The inconsistencies and deviations from the libertarian party line that one finds in Judge Gray’s book reflect a difference in background and orientation between this author and the traditional pedigree of the anti-drug crusader on the right.  If we go back to my Hoover Institution drug conference story earlier in this review, Judge James P. Gray’s social, professional and ideological background prior to 1992 much more resembles the profile of Edmund Meese (a Hoover supporter of the drug war) than the profile of Milton Friedman.  Judge Gray is an Orange County Republican with training in law and a career in criminal prosecution prior to becoming a superior court judge.  He is a storyteller, a politician, a big fan of quoting other judges.  There are few signs of either intellectual pretention or ideological preoccupation in the pages of this book.  He presents himself as a pragmatist in ways that Professor Friedman would find offensive: “…there are numbers of distinct and very workable options to the extremes of zero tolerance on the one hand and drug legalization on the other” (p. 9).  That is not the party line of Milton and Rose Friedman

But for all Judge Gray’s pragmatism and inconsistency, no reader of this book can doubt the intensity of his hatred of the hard line war on drugs.  Rather than a libertarian applying his long-held principles to the drug debate, Judge Gray seems to have been pushed from a classic conservative republicanism into the fringes of libertarian politics by his hostility to the orthodox drug war

If large numbers of traditional conservative Republicans find themselves attracted to this type of criticism, it will alter the shape of the politics of drug control in profound ways.  So for all his folksiness and inconsistency, Mr.
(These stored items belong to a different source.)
A neutral Ag-on-Cr antisite defect (Ag_Cr) in Rb2AgCrCl6 in Fm-3m (40-atom supercell) was studied in DFT (PBEsol) (remark: doubtful), where its total spin moment ms of the cell equals 9 μB.
B20 PtAl in P213 was studied in HISS, where its DOS within ~0.4 eV of EF equals 0.186 states/eV per atom.
Within DFT (r2SCAN), a Sc6Sb5Se(010) slab in C2/m (d_slab = 18.3 Å) is found to have a calculated Eg of 0.00 eV.
A neutral Al-on-Sc antisite defect (Al_Sc) in ScTiAl6 in P4/mmm (32-atom supercell, referenced to the pure elements) was studied in optB86b-vdW (remark: doubtful: it includes the strain energy of another functional's geometry), where its energy of formation equals 2.54 eV.
Within DFT (r2SCAN), the neutral Si vacancy (V_Si) (site 2 of 9) in WCo4NiSi9 in R3m (45-atom supercell, referenced to the pure elements) is found to have an energy of formation of 2.46 eV.
Within r2SCAN+D3(BJ), a sheet of Hf2Ta2S3Se5 in Pm (2 layers thick) (remark: doubtful) is found to have a work function of 5.25 eV.
Within HSEsol, a TiTaCo2(110) slab in P4/mmm (d_slab = 4.0 Å) is found to have a calculated Eg of 0.00 eV.
Within PBEsol+DMFT, a (110) film of Co2PtAl3 (slab thickness of about 8 Å, surface indexed in the ordered cell) is found to have a long-time d-shell moment in the paramagnet (maximum over sites) of 0.528 μB, a largest instantaneous d-shell moment m_inst of 1.423 μB and a quasiparticle mass renormalization of 1.673.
Calculated properties

| formula | symmetry | case | experiment | functional | remark | result |
|---|---|---|---|---|---|---|
| SnC | I-4m2 | - | - | GGA-PBEsol | - | mass density 6.602 g/cm3; average distance from each atom to its closest neighbor 2.072 Å; length of lattice vector a 3.486 Å; unit-cell parameter c 27.05 Å; mean first-shell distance at the Sn site 2.155 Å |
| NbHf₄N₅ | R3̄m, No. 166 | - | - | r2SCAN meta-GGA | - | volume 11 A^3/atom |
| 1T-PtSe₂ | P3̄m1, No. 164 | (0001) plane strained biaxially by +0.8% | unstrained PtSe2 (P-3m1): volume = 20.18 Å³/atom (diffraction) | optB88-vdW | doubtful: it relaxed to a cell whose proportions differ from the given one's by over 8% | volume 22 A^3/atom |
| perite (BiPbO₂Cl) | - | -3% equibiaxial strain in (100), other strain components zero | - | GGA-PBEsol | - | lowest zone-center optical phonon frequency (negative if imaginary) 73.25 cm-1; mean clamped-ion dielectric constant 6.266; mean long-wavelength refractive index 2.503 |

First-principles data

La2GaN3 (space group C2/c) by r2SCAN+rVV10 → net magnetic moment μ 0.00 Bohr magnetons per atom
Zn4B6O12Se (space group I-43m) by DFT (r2SCAN) → G-modulus 89 GPa, modulus of elasticity in tension 231 GPa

Simulation summary

## Ho3AsS6 in R3, No. 146
r2SCAN+rVV10 results
density: 5.38 g/cc
E_compound − E_competing phases: 96 meV/atom

## LiFeCl4 in Fdd2, No. 43
r2SCAN+U results
maximum magnetic moment on an individual atom: 4.01 μB
magnetisation μ0M: 0.00 T
energy advantage of parallel spin alignment over the best alternative arrangement: -39 meV per magnetic atom

## CuNbS2 in P-6m2, No. 187
r²SCAN results
magnetization M: 0.00 μB per atom

## CaCu4P2 in P42/mnm, No. 136
HSEsol results
density: 6.02 g/cc
E_compound − E_competing phases: -35 meV/atom

## CsLuSI2 in Pnma, No. 62
GGA-PBE results
magnetization M: 0.00 μB per atom

## UMoTcSb in F-43m, No. 216
GGA-PBE results
magnetization M: 0.00 μB per atom

## Li4FeO5 in I4/m
r2SCAN+U results
maximum magnetic moment on an individual atom: 3.01 μB
magnetisation μ0M: 0.28 T

## Ba3N2(CN2)2 in C2/m, No. 12
r2SCANh results
magnetization M: 0.00 μB per atom

## WBeB in Pnma, No. 62
r²SCAN results
enthalpy of formation: -0.31 eV atom⁻¹

## CaNi2Sn2 in P21/m, No. 11
GGA-PBE results
enthalpy of formation: -0.40 eV atom⁻¹

## manganic chloride in C2/m, No. 12
r2SCANh results
r²SCANh bandgap Eg: 1.82 eV
difference between the direct and fundamental band gaps (r2SCANh): 0.03 eV

## MgZn2-type ThTc2(0001), another cut
r²SCAN results
surface energy per unit area: 1.84 J/m^2

## aluminium monoselenide in R3m, No. 160
r2SCAN+rVV10 results
atomic volume: 25.0 Å³/atom

## calcium pentafluoroaluminate in C2/c, No. 15
r²SCAN results
atomic volume: 11.4 Å³/atom
experimental value: volume = 13.09 Å³/atom (diffraction)

## wurtzite-stannite Cu2CdSiS4
GGA-PBE results
density: 4.19 g/cc
E_compound − E_competing phases: -11 meV/atom
cohesive energy: 3.59 eV atom⁻¹
experimental value: density = 4.27 g/cm³ (orthorhombic, X-ray density)

## TlHgAu(CN)3 in C2/m
r2SCAN+rVV10 results
enthalpy of formation: 0.36 eV atom⁻¹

Simulation summary

| crystal | symmetry | theory | heat of formation [eV/atom] | experimental value |
|---|---|---|---|---|
| LaBiO2IBr | Imm2, #44 | rev-vdW-DF2 | -2.22 | - |
| β-quartz GeO2 | - | revTPSS | -1.59 | GeO2 (phase not stated): formation enthalpy = -538 kJ/mol (298 K) |
| Ca8RhAg2 | C2/m, #12 | DFT-PBEsol | -0.18 | - |
| Ti4CuAg5 | Amm2, #38 | DFT-r2SCAN | 0.08 | - |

r2SCAN with HSE06 band edges predicts that O vacancy in La2TiO5 in Pnma (site 4c at 0.26 0.25 0.38, in the growth that favours it most) (remark: further charges may be stable) has a formation energy at the VBM for charge state +2 of -7.50 eV, a formation energy at the VBM for charge state +1 of -3.46 eV and a formation energy at the VBM for charge state 0 of 0.59 eV.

## W2Mo5 (space group C2/m), (001) surface, 10.5 Å film
DFT (PBE) results
mean distance to the closest neighbouring atom: 2.632 angstrom
extent of the slab's atomic coordinates along the surface normal: 9.301 angstrom
closest atom–atom distance: 2.576 angstrom

## (10-10)-oriented ScAlN2 surface (space group R-3m, rhombohedral), 3.5 Å film
DFT (PBE) results
IP: 4.2 eV

## Ge4S2SeTe (space group Pm, monoclinic)
r²SCAN+rVV10 results
mean atomic volume: 24 A^3/atom

## monoclinic chromium(III) chloride, atomically thin sheet, 2 layers
SCAN results
electron affinity χ: 4.6 eV

## (100)-oriented Cu3Ti-type Cu3Sn surface, 6.4 Å film
r2SCAN meta-GGA results
remark: doubtful: it includes the strain energy of another functional's geometry
surface energy γ: 1.0 J/m2

## ScInAl2O6 (space group R3), neutral F interstitial, 40-atom cell
DFT (PBE) results
net magnetic moment of the simulation cell (spin only): 1 μ_B
highest spin magnetic moment among all atomic sites: 0.150 μ_B

## (11-20)-oriented LiAuSn surface (space group P63/mmc, hexagonal), 7.1 Å film
DFT (PBE) results
surface energy γ: 0.6 J/m2

## MoReSe3S, atomically thin sheet
DFT (PBEsol) results
ΔEf: -0.5 eV atom⁻¹

## Mg3GaAlO6 (space group R3m, rhombohedral)
DFT (PBE) results
lattice parameter a: 3.217 angstrom
unit-cell edge length c: 41.13 angstrom

## (11-20)-oriented RuCoCu2 surface (space group P3m1, trigonal), 3.9 Å film
DFT (PBEsol) results
total magnetic moment per atom: 0.5 μB/atom

## Ca3AsCl3 (space group Pm-3m, cubic), neutral vacancy on the chlorine sublattice (VCl), 28-atom cell
r2SCAN meta-GGA results
net magnetic moment of the simulation cell (spin only): 0.999 μ_B
highest spin magnetic moment among all atomic sites: 0.032 μ_B

## (100)-oriented Li3AgCl3Br surface (space group I4mm, tetragonal), 10.3 Å film
HSE03 results
calculated lowest direct band-gap energy E_dir: 4.641 eV

## (010)-oriented niobium pentoxide surface (space group Pmmn, orthorhombic), 6.4 Å film
DFT (PBEsol) results
remark: doubtful: it includes the strain energy of another functional's geometry
surface energy γ: 0.8 J/m2

## WMoTe4 (space group Pmmn, orthorhombic)
rev-vdW-DF2 results
calculated lowest direct band-gap energy E_dir: 0.824 eV

## hafnium disulfide (space group P63/mmc, hexagonal), atomically thin sheet, 4 layers
HSE06 hybrid DFT results
electron affinity χ: 5.9 eV

## BiSbS3 (space group R3m, rhombohedral), atomically thin sheet, 3 layers
DFT-LDA results
remark: doubtful
IP: 6.0 eV

## In6P4SbAs (space group C222, orthorhombic)
GFN1-xTB (tight binding) results
transverse wave speed cT in a polycrystalline solid: 1.777 km/s
ΘD (elastic): 196.9 K

## YPtBi (space group F-43m), Sb substituting for Bi, 1 in 8
DFT (PBEsol) results
remark: doubtful: it includes the strain energy of another functional's geometry
substitutional energy: -0.5 eV

## GaAl2P2As (space group Imm2), (100) surface, 11.7 Å film
DFT (PBEsol) results
surface energy γ: 0.9 J/m2

## In6PAs4Sb (space group Pm), neutral In-on-As antisite (site 1 of 4), 24-atom cell
r2SCAN meta-GGA results
mean outward displacement of first-shell atoms from the defect site: 0.123 angstrom
maximum atomic displacement in the host lattice: 0.169 angstrom

## TaNb2C3 (space group P-3m1), Ti substituting for Nb, 1 in 8
DFT (PBEsol) results
substitutional energy: -0.8 eV

## HZO (space group Pc, monoclinic), neutral vacancy on the zirconium sublattice (VZr), 24-atom cell, from the pure elements
MACE-MPA-0 (machine-learned potential) results
defect formation energy: 15.3 eV

## CrFeRh2 (space group Pmmm)
MACE-MPA-0 (machine-learned potential) results
remark: without LO-TO splitting
maximum zone-center phonon frequency (no LO-TO splitting): 208 1/cm

## (10-10)-oriented 4H-silicon carbide surface, 8.0 Å film, hydrogen-capped
HSE06@PBE results
electron affinity χ: 1.9 eV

Calculated properties

derived from a search for surface states (r2SCAN) predicts that thortveitite-type In2Si2O7 has a surface band gap as a percentage of the bulk gap at the semi-local level of 83 %.
r²SCAN gives Mn2Co3Si (space group P-3m1) a V/N of 11.1 Å³/atom.
DD-r2SCANH with spin-orbit coupling predicts that ordered ZnTe0.2Se0.8 (space group I-4m2) has a calculated electronic band gap of 2.26 eV.
HSE06+D3 predicts that GeS2 (space group R-3m) (spin-unpolarized) has a calculated minimum direct energy gap of 1.57 eV and a D_calc of 3.99 g/cm^3. Experiment gives GeS2 (phase not stated) a density of 2.94 g/cm³ (287 K).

TiTaWAl, (110) film, about 12 Å thick by r²SCAN => calculated bandgap energy 0.0 eV
A15 Cr$_{3}$Rh, Fe$_{Rh}$, substitution level 1/8 by TPSS (remark: doubtful) => near-Fermi-level density of states (DOS, window half-width ≈ 0.4 eV) 1.064 states/eV per atom, spin polarization ratio near the Fermi energy 1.11 %, total spin magnetic moment of the cell 1.175 μB, highest spin moment of any atom 2.559 μB
MgPt2Al (P4/mmm) by r²SCAN => near-Fermi-level density of states (DOS, window half-width ≈ 0.2 eV) 0.243 states/eV per atom, avg. Fermi velocity v$_{F}$ 7.974 10⁵ m/s
erbium titanium germanide ErTiGe, (001) film, about 8 Å thick, with lanthanum in place of the outermost erbium by HSE => calculated bandgap energy 0.0 eV
cubic ordered Zn$_{0.25}$Cd$_{0.75}$Te (P$\bar{4}$3m) by GGA-PBEsol => hole eff. mass (directional harmonic avg.) 0.156 m₀
hexagonal niobium tungsten molybdenum carbide NbW$_{4}$MoC$_{6}$ (P$\bar{6}$m2), neutral Mo$_{W}$ (site 2 of 2), 48-atom host supercell by GGA-PBEsol => near-Fermi-level density of states (DOS, window half-width ≈ 0.4 eV) 0.279 states/eV per atom
orthorhombic Ta-W-Mo compound Ta$_{3}$W$_{2}$Mo$_{3}$ (010) (Immm), 9.0 Å slab by DFT-LDA => work function φ 4.5 eV
monoclinic ordered Sn$_{0.5}$Ge$_{0.5}$Se$_{0.5}$Te$_{0.5}$ (Pm), sheet, 1L by HSE06@PBE => calculated bandgap energy 0.9 eV
TiCuSb (I4/mmm), (100) surface, 11.6 Å film by PET-OMAD-S (machine-learned potential) => surface energy σ 1.3 J m-2
monoclinic HfZr$_{2}$S$_{2}$Se$_{4}$ (Cm) by HSE06+D3(BJ) => hole eff. mass (directional harmonic avg.) 0.297 m₀
orthorhombic Nb-Ta-Mo compound NbTa$_{4}$Mo$_{4}$ (Imm2) by HSE => atomic volume 17 Å³ per atom
In6GaP4As3 (Cm), Ge substituting for As (next to 4 In), 1 in 9 by r²SCAN => lattice parameter along the a axis 7.249 angstrom, cell length b 4.184 angstrom, cell length c 24.22 angstrom, average distance from the dopant site to its 4 nearest neighbors 2.594 angstrom, change in cell volume per atom 0.043 %
Co4Pt3Ni (Immm), (010) surface, 3.7 Å film by GGA-PBEsol => near-Fermi-level density of states (DOS, window half-width ≈ 0.2 eV) 1.299 states/eV per atom, spin polarization ratio near the Fermi energy -67.31 %, highest spin moment of any atom 2.004 μB
triclinic Ba$_{2}$PN$_{3}$ (001) (P$\bar{1}$), 12.5 Å slab by DFT-LDA => CBM depth below vacuum 1.2 eV
orthorhombic thallium manganese trichloride (001) (Pnma), 14.4 Å slab by HSE => calculated bandgap energy 3.6 eV
monoclinic indium gallium phosphide InGa$_{2}$P$_{3}$ (C2/m) by r²SCAN => mean Ga–neighbor distance (4 nearest neighbors) 2.433 angstrom
monoclinic ordered Sn$_{0.25}$Si$_{0.75}$Se$_{2}$ (C2) by DFT-LDA => CBM effective mass 0.36 m₀
rhombohedral lanthanum hafnium titanium oxide La$_{4}$Hf$_{2}$TiO$_{12}$ (R$\bar{3}$) by HSE => mixing enthalpy with respect to R$\bar{3}$ La$_{4}$Ti$_{3}$O$_{12}$ and R$\bar{3}$ La$_{4}$Hf$_{3}$O$_{12}$ 13.43 meV per atom
orthorhombic In$_{3}$As$_{2}$Sb (010) (Cmc2$_{1}$), 11.4 Å slab by r²SCAN => CBM depth below vacuum 4.2 eV
tetragonal copper cobalt bromide Cu$_{2}$CoBr$_{4}$ (101) (I$\bar{4}$2m), 14.8 Å slab by r2SCAN+rVV10 => highest spin moment of any atom 2.467 μB
orthorhombic tantalum vanadium oxide TaVO$_{5}$ (Pnma), Br$_{O}$ (site 1 of 4), substitution level 1/20 by r²SCAN => energy of substitution 3.2 eV
CaPdAuAg (I-4m2) by GGA-PBEsol (remark: without LO-TO splitting) => highest Γ-point phonon frequency 226 cm-1
monoclinic ordered In$_{0.8}$Al$_{0.2}$P$_{0.4}$As$_{0.6}$ (Cm), neutral Al$_{P}$ (next to 1 Al and 3 In), 30-atom supercell, referenced to the pure elements by DFT-LDA (remark: doubtful: it includes the strain energy of another functional's geometry) => formation enthalpy 2.6 eV
tetragonal strontium lanthanum germanide SrLaGe$_{4}$ (100) (I$\bar{4}$m2), 9.0 Å slab by GGA-PBEsol => near-Fermi-level density of states (DOS, window half-width ≈ 0.2 eV) 0.387 states/eV per atom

Computed values

[GGA-PBEsol] BiZr in P2_13, no. 198: bulk modulus = 102 GPa
[PET-OMat-S (machine-learned potential)] Ge2InLa6 in P-62m, no. 189: volume = 30.9 Å³ per atom
[r²SCAN+rVV10] W2N3I3 in Pm (remark: doubtful): density of states within about 0.2 eV of the Fermi level = 0.277 states/eV per atom
[MACE-MPA-0 (machine-learned potential)] Ba2Bi2S7 in Imma, no. 74: energy of formation = -0.75 eV per atom
[DFT-LDA] C4H4FN3O in P2_1/c, no. 14, at 2 GPa: mean electron mass = 3.07 electron masses
[r²SCAN] CrIr2 in Cmcm, no. 63: volume = 13.3 Å³ per atom
[GGA-PBE] Fe3PtSb12 in R-3, no. 148: lattice constant a = 13.07 Å, lattice constant c = 7.994 Å
[DFT-LDA] C11H12FIN4O3 in P1, no. 1, at 2 GPa: hole mass (harmonic mean over directions) = 1.904 m_e
[TPSS] BeCd3S4 in P-43m, no. 215: theoretical band gap = 1.80 eV
[PET-OMat-S (machine-learned potential)] GeSi3Sn2 in P3m1, no. 156, -2% biaxial strain in the (0001) plane: energy relative to the unstrained cell = 7.096 meV/atom, mean in-plane stress, positive in tension = -2.152 GPa
[GGA-PBEsol] Co2CuSn2 in Pmma, no. 51, -0.8% biaxial strain in the (100) plane: volume = 14.7 Å³ per atom
[PET-OMAD-S (machine-learned potential)] Be2P3SbSi2 in C2, no. 5: energy of formation = -0.23 eV per atom
[GGA-PBEsol] BeTe2Zn in P-4m2, no. 115, -1.5% biaxial strain in the (001) plane: energy relative to the unstrained cell = 3.169 meV/atom, mean in-plane stress, positive in tension = -1.335 GPa
[r²SCAN] MnTa5 in Cmmm, no. 65, -3% biaxial strain in the (001) plane: volume = 16.4 Å³ per atom
[MACE-MPA-0 (machine-learned potential)] V3W5 in Im-3m, no. 229, +2.4% uniaxial strain along [111]: volume = 15.2 Å³ per atom
[TASK] Ba2LiNaNb4O12 in I4/mmm, no. 139, at 9 GPa: theoretical band gap = 0.00 eV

When a Ga atom (bonded to 4 O; 2.44 Å from the defect) at interstitial H (charge -1; as a hydroxyl; nearest metals Zn at 2.4 Å, Ga at 2.4 Å, Ga at 2.5 Å, Ga at 2.6 Å and In at 2.7 Å) in low-density non-crystalline InGaZnO4 (mass density 5.53 g/cm³) is calculated with r2SCAN meta-GGA (remark: not checked against measurements; a learned potential made the glass; metals trap two of the electrons, and in HSE06 such forms are almost never as stable as charge +1; includes a lasting rearrangement of the glass; without the cell's charged background, about 0.2 eV higher per unit of positive charge; with the core hole its sign may differ), the initial-state Ga 1s binding-energy shift (relative to its element's mean in the defect-free film) is 0.00 eV and the initial-state Ga 1s binding-energy shift (relative to the same atom without the defect) is 0.04 eV. When a Ga atom (bonded to 5 O; 3.94 Å from the defect) at an O vacancy holding two H (charge +2; as one H on metal and a hydroxyl; the missing O was bonded to 3 Ga; nearest metals Ga at 1.8 Å, Ga at 1.9 Å, Ga at 2.4 Å, Ga at 3.1 Å and Ga at 3.5 Å) in am-Ga2O3 is calculated with r2SCAN meta-GGA (remark: not checked against measurements; a learned potential made the glass; without the cell's charged background, about 0.2 eV higher per unit of positive charge; with the core hole its sign may differ), the initial-state Ga 1s binding-energy shift (relative to its element's mean in the defect-free film) is 0.85 eV and the initial-state Ga 1s binding-energy shift (relative to the same atom without the defect) is -0.07 eV.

[HSE06+D3] MgBrAt [C2/m], sheet, 2 layers: ionization energy = 6.4 eV
[HSE] orthorhombic lutetium sesquitelluride(100) surface [No. 70], film thickness 8.4 Å: ionization energy = 5.5 eV
[GGA-PBEsol] triclinic calcium niobium oxide CaNbO₄(110) surface [No. 2], film thickness 7.5 Å: ionization energy = 5.9 eV
[MS-PBEl] Ga₄BP₄Sb, film, in (112̄0) orientation,, ca. 8 Å thick, in the ordered crystal's own setting, outermost P sites occupied by As: ionization energy = 4.7 eV
[GGA-PBEsol] orthorhombic ordered Cd₀.₈Zn₀.₂S(100) surface [No. 44], film thickness 8.1 Å: ionization energy = 6.0 eV
[MS-PBEl] Al2SiSe [I-42d], (110) surface, 10.1 Å film: ionization energy = 5.2 eV
[r²SCAN] orthorhombic calcium bismuth oxide CaBi₂O₄(010) surface [No. 43], film thickness 11.9 Å: ionization energy = 4.2 eV
[GGA-PBEsol] triclinic InGaB₂As₄(010) surface [No. 1], film thickness 7.4 Å: ionization energy = 5.1 eV
[r2SCAN+D3(BJ)] orthorhombic strontium tin oxide(110) surface [No. 63], film thickness 12.2 Å: ionization energy = 5.1 eV [lab value: SrSnO3 (Pnma): ionisation energy = 8.024 eV (film, 11 nm, in situ UPS)]
[DFT-LDA] trigonal SrBeSbH(112̄0) surface [No. 156], film thickness 16.8 Å: ionization energy = 4.4 eV
[optB88-vdW] tetragonal calcium silver tin sulfide CaAg₂SnS₄(100) surface [No. 121], film thickness 12.2 Å: ionization energy = 5.8 eV
[SG4] trigonal francium rubidium bromide FrRb₂Br₃(101̄0) surface [No. 164], film thickness 17.1 Å: ionization energy = 4.7 eV
[vdW-DF3-opt1] monoclinic GeSi₂O₆(010) surface [No. 15], film thickness 11.1 Å: ionization energy = 6.6 eV
[rev-vdW-DF2] tetragonal barium selenide Ba₂Se₃(110) surface [No. 109], film thickness 6.4 Å: ionization energy = 4.2 eV
[r²SCAN] AuPS2, sheet (remark: doubtful): ionization energy = 5.0 eV
[HSE06+D3(BJ)] orthorhombic calcium thorium bromide CaThBr₆ [No. 51], 2D slab, 2 layers thick (remark: doubtful: the cell may not be fully relaxed): ionization energy = 7.2 eV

DFT results

Task: estimate the DD-r2SCANH result for ordered In0.125Ga0.75Al0.125N in #216.
Answer: calculated width of the largest electronic gap close to EF 2.977 eV and calculated highest occupied to lowest unoccupied eigenvalue gap 2.977 eV

Q: What does PBEsol give for Ta5W4Al in #123?
A: The average volume per atom is 16.5 Å³ per atom.

Q: What does PBEsol give for Fe3AlSi2 in #123?
A: The lowest zone-center optical phonon frequency (negative if imaginary) is 147.2 cm⁻¹.

Task: estimate the r2SCAN+SOC result for a Zr3In2Al(110) slab in #123 (t_film = 6.5 Å).
Answer: work function Φ 3.86 eV

Task: estimate the r2SCAN result for MgZn2P2 in #12.
Answer: average volume per atom 17.2 Å³ per atom

Q: What does r2SCAN give for Nb4Pd7Pt5 in #8?
A: The theoretical density is 14.05 g cm⁻³, the mean nearest-neighbor separation is 2.757 angstrom, the length of lattice vector a is 9.747 angstrom, the b is 9.151 angstrom, the c-axis lattice parameter is 7.381 angstrom and the lattice angle β of the conventional cell is 131.3 °.

Q: What does sX-LDA give for the (001) surface of BaAg2HfSe4 in I222 (12.8 Å film)?
A: The electron affinity is 3.90 eV.

Task: estimate the HSE06 result for a Rb2AgCl7(100) slab in #12 (t_film = 10.0 Å).
Answer: electron affinity 5.03 eV

Q: What does HSE06 give for an Au2AgZn(11-20) slab in #166 (t_film = 5.8 Å) (remark: doubtful: it includes the strain energy of another functional's geometry)?
A: The surface energy is 0.90 J/m2.

Q: What does r2SCAN give for a sulfur dopant on an oxygen site (site 7 of 9) in YLuO3 in #8 (1 of 18 replaced)?
A: The substitutional energy is 4.64 eV.

Q: What does PBEsol give for Mn5ZnGa4 in #123?
A: The formation energy is -0.10 eV atom⁻¹.

Q: What does PET-OMat-S (machine-learned potential) give for Ti3NbSi2 in #42?
A: The formation energy is -0.68 eV atom⁻¹.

Computed values

Calculations on ZrTi2HfO (space group #123) with DFT-PBEsol (remark: doubtful: the cell and its end members may not have kept one structure) yield a mixing enthalpy with respect to Pm-3m Hf3ZrO and Pm-3m Ti3ZrO of 13.74 meV/atom.

With DFT-PBEsol, we obtain for Al7GaLa2 (space group #115) a formation energy per atom of -0.36 eV per atom.

Calculations on Li_{Zr} in zirconium monosulfide (space group #129) (12.5% Li) with DFT-r2SCAN yield a unit-cell parameter a of 3.630 Å, a lattice constant c of 5.428 Å, a mean dopant-site bond length (CN = 6) of 2.587 Å and a relative change in volume per atom of -0.638 %.

Calculations on the (010) surface of NbTi5C6 (space group C2/m) (13.8 Å film) with DFT-HSE06 (remark: doubtful: it includes the strain energy of another functional's geometry) yield a γ_surf of 3.95 J/m².

Calculations on a neutral B interstitial in ScHf2Al9 (space group P4/mmm) (24-atom cell) with AM05 yield a DOS near E_F (about ±0.4 eV) of 0.380 states/eV per atom.

With DFT (LDA), we obtain for a neutral Al interstitial in Ti2Al5 (space group I4/mmm) (35-atom cell, Ti-rich) (remark: doubtful: it includes the strain energy of another functional's geometry) an energy of formation of 2.58 eV.

With DFT-r2SCAN, we obtain for Cr2B (space group Fddd) a DOS near E_F (about ±0.4 eV) of 0.753 states/eV per atom.

With DFT-PBEsol, we obtain for V_{H}× in perovskite cesium calcium hydride (40-atom cell) a total spin moment m_s of the cell of 1 μB and a largest single-site spin moment (m_max) of 0.032 μB.

With r2SCAN+D3(BJ), we obtain for a 2D sheet of MoW2S4Te2 (space group #8) (1 layer) a CBM effective mass of 0.54 m_e.

With DFT (LDA), we obtain for a 2D sheet of Ga2In2S3Se (remark: doubtful) an orientationally averaged effective hole mass (harmonic average) of 3.082 m_e.

Calculations on Ni4Fe2AlMgC2 (space group #139) with PBEsol+DMFT yield a computed bandgap energy of 0.00 eV.

Calculations on Ru2YCP(100) (space group #63) (3.7 Å film) with optB88-vdW yield a DOS near E_F (about ±0.2 eV) of 0.502 states/eV per atom.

Gray’s persistent assault on the drug war may signal game-changing shifts in the political support for the war on drugs.  He may not be a leading scholar on the topic, but he could be an important leading indicator.

References

Gray, James P., Why Our Drug Laws Have Failed and What We Can Do About It: A Judicial Indictment of the War on Drugs, 2nd ed.  (Philadelphia: Temple University Press, 2012).

Krauss, Melvin and Edward Lazear, eds., Search for Alternatives: Drug Control Policy in the United States (Stanford: Hoover Institution Press, 1991).


[1]  The conference I visited generated the title of essays referenced above, edited by Melvin Krauss and Edward Lazear.